- Work item
Use the interview with Franken to answer these questions.
1. Which newspaper did Franken find time to speak with?
2. What does Franken hope political comedy is?
3. Which censors does Franken name as people he has had trouble explaining his belief about comedy to?
━━ Extract ━━
Despite his busy schedule, Franken found time to speak with The Pitt News about politics, comedy, Judaism and John Kerry’s balls of steel.
Your comedy, especially your books, is very political. How powerful a tool is political comedy in influencing society?
I hope it is very powerful, because I want to have a lot of influence [laughter], especially this election cycle. I think we really have to get rid of this guy.
Do you have faith that we will?
I don’t have faith that we will, but I think that we can.
War, terrorism and a lot of very unfunny things have been in the national spotlight recently. How has that changed your approach to political comedy?
I’ve always believed that you can do comedy about things that are very serious, and I’ve always had trouble explaining that to certain people sometimes, like the censors at NBC [laughter]. I don’t think there is anything inherently contradictory about doing humor about serious things if you treat them right, if you have the right attitude, and if you’re honoring the seriousness about the thing you’re talking about and people know where you are coming from. Sometimes you’ll offend people who want to be offended. There are some people who will take umbrage at anything you say about anything important. They think that, by the nature of comedy, you are trivializing something, and that’s not true at all. I think that satire is very often about serious things, things that are not necessarily happy. Happy and laughing aren’t the same thing.
━━━
━━ Given records ━━
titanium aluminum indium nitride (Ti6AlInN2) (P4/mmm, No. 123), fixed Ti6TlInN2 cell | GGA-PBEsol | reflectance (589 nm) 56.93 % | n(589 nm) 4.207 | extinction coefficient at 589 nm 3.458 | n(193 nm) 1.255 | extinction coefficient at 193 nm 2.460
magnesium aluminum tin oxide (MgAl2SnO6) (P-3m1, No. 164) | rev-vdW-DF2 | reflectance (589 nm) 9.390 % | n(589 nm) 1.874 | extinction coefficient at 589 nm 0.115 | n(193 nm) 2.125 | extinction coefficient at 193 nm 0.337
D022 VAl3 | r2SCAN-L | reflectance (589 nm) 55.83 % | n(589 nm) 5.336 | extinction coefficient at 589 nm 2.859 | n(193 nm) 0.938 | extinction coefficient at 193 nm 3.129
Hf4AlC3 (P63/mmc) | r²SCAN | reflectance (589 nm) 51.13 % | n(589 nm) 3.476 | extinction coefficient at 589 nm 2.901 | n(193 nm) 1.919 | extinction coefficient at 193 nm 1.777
━━━
━━ Given records ━━
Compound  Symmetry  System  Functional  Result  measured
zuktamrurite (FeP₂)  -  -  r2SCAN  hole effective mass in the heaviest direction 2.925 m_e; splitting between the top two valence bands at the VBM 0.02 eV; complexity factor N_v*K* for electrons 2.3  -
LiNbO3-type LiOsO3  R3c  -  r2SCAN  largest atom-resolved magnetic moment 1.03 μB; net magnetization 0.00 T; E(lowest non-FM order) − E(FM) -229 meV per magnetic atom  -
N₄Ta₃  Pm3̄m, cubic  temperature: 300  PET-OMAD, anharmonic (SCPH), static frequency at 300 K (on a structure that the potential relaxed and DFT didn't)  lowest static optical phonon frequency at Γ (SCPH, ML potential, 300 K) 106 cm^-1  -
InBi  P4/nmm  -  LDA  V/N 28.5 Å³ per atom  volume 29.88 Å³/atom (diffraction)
━━━
- Result for this exercise
1. The Pitt News
2. Very powerful
3. The censors at NBC